§ **YOUR GOAL**
Your task is to gather the lines below that hold the string "from".

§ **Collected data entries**
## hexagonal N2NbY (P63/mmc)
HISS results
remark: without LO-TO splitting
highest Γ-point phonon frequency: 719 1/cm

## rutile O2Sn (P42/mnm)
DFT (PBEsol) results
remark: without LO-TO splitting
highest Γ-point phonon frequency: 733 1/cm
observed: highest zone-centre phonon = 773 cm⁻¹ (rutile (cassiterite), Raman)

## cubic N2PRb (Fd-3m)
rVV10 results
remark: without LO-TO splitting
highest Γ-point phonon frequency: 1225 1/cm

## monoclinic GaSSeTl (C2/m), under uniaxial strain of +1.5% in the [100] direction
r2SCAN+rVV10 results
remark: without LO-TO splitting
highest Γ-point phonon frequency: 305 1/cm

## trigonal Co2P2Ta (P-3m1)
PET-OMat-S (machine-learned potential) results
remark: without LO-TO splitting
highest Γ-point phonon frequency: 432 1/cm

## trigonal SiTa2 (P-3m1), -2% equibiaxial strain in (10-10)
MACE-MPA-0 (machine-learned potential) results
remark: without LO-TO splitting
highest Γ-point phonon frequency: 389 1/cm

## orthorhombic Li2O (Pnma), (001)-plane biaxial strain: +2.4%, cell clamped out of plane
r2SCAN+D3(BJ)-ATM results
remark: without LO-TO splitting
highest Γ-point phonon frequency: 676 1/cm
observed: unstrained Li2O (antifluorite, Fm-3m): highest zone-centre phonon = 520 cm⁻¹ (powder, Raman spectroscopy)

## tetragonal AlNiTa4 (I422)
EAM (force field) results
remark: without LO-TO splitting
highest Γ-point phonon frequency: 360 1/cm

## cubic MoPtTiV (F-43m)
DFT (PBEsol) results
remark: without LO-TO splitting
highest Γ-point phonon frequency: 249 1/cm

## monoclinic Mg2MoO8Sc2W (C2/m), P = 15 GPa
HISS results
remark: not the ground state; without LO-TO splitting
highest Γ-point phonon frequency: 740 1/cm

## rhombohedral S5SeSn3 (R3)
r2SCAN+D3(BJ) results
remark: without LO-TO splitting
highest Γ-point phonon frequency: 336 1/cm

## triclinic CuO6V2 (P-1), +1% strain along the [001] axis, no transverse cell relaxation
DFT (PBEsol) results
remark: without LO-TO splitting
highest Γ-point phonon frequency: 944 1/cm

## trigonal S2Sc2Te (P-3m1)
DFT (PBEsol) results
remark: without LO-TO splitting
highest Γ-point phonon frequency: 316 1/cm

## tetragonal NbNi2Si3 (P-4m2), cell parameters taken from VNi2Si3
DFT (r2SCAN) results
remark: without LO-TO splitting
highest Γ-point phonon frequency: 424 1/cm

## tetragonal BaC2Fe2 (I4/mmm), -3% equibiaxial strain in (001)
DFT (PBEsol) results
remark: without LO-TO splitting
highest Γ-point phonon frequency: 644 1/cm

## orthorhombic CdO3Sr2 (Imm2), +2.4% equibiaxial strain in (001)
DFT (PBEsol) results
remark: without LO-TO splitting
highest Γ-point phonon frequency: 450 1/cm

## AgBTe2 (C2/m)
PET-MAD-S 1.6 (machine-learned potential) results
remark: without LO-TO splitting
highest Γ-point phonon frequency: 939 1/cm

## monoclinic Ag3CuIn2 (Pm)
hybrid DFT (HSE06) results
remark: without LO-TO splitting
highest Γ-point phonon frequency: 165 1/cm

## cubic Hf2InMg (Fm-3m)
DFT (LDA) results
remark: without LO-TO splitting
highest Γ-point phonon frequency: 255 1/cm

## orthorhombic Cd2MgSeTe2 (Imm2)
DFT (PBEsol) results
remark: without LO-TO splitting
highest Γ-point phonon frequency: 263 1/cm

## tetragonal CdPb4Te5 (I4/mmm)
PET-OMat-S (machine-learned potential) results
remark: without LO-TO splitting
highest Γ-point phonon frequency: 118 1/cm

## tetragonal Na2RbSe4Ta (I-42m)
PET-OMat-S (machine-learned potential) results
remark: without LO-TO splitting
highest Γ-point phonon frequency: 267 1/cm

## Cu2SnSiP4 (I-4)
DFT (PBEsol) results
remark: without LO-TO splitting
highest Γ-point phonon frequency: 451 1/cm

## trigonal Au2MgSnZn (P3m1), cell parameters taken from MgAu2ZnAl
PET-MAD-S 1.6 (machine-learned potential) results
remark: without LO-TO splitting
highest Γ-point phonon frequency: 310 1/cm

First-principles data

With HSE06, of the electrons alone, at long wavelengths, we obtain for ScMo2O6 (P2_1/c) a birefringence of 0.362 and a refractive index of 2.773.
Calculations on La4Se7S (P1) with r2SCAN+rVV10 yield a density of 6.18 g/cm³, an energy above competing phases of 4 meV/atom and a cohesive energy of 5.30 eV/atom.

§ **RESPONSE TO THE TASK**
## tetragonal NbNi2Si3 (P-4m2), cell parameters taken from VNi2Si3
## trigonal Au2MgSnZn (P3m1), cell parameters taken from MgAu2ZnAl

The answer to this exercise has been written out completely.